Optimizing workload with Large amounts of computations but small amount of results

So this might be more of a theoretical parallel optimization problem then a CUDA specific problem per say. I’m very new to Parallel Programming in general so this may just be personal ignorance.

So I have a workload that consists of a 64 bit binary number upon which I run analysis on. If the analysis completes then that binary number is a valid solution. If the analysis breaks midway then it’s invalid. The end goal is to get a list of all the valid solutions.

Now there are many trillions of 64 bit binary numbers I am analyzing but only ~5% or less will be valid solutions, and they usually come in bunches (ie. every consecutive 1000 numbers are valid and then every random billion or so are invalid). I can’t find a pattern to the space between bunches so I can’t ignore the large chunks of invalid solutions.

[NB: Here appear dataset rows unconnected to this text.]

## AgPN2 (I-42d)
DFT-LDA results
remark: without LO-TO splitting
highest Γ-point phonon frequency: 1074 1/cm

## Ca2MgNP (P4/mmm)
GGA-PBEsol results
atomic volume: 18.3 A^3/atom

## Pb4SSe2Te (P4/mmm), +0.5% biaxial strain in the (001) plane
r2SCAN meta-GGA results
atomic volume: 30.5 A^3/atom

## CaRhF6 (R-3)
SevenNet-l3i5 (machine-learned potential) results
atomic volume: 15.8 A^3/atom

## NaGaSe2 (P-3m1)
GGA-PBEsol results
calculated E_g^dir: 1.196 eV

## alpha-elemental tin (Fd-3m)
GGA-PBEsol results
compression modulus: 42 GPa
observed: bulk modulus = 42.5 GPa (semiconducting form)

## LuH2O2Cl (P2_1/m)
MACE-MPA-0 (machine-learned potential) results
formation energy from the elements: -2.26 eV atom⁻¹

## MgHg2Te3 (I-4m2)
r²SCAN+D3(BJ) results
harmonic mean of the directional hole effective masses: 0.142 m0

Currently, every thread in a kernel call analyzes just one number. If the number is valid it denotes it as such in it’s respective place on a device array. Ditto if it’s invalid. So basically I generate a data point for very value analyzed regardless if it’s valid or not. Then once the array is full I copy it to host only if a valid solution was found (denoted by a flag on the device). With this, overall throughput is greatest when the array is the same size as the # of threads in the grid.

But Copying Memory to & from the GPU is expensive time wise. That said what I would like to do is copy data over only when necessary; I want to fill up a device array with only valid solutions and then once the array is full then copy it over from the host. But how do you consecutively fill an array up in a parallel environment? Or am I approaching this problem the wrong way?

I’m pretty sure what you’re describing is a form of filtering or reduction operation called stream compaction.

This blog:

https://devblogs.nvidia.com/cuda-pro-tip-optimized-filtering-warp-aggregated-atomics/

briefly touches on the basic idea, then pretty quickly dives into an “extreme optimized” method.

More generally, this is easy to do with either atomics or a library like cub or thrust.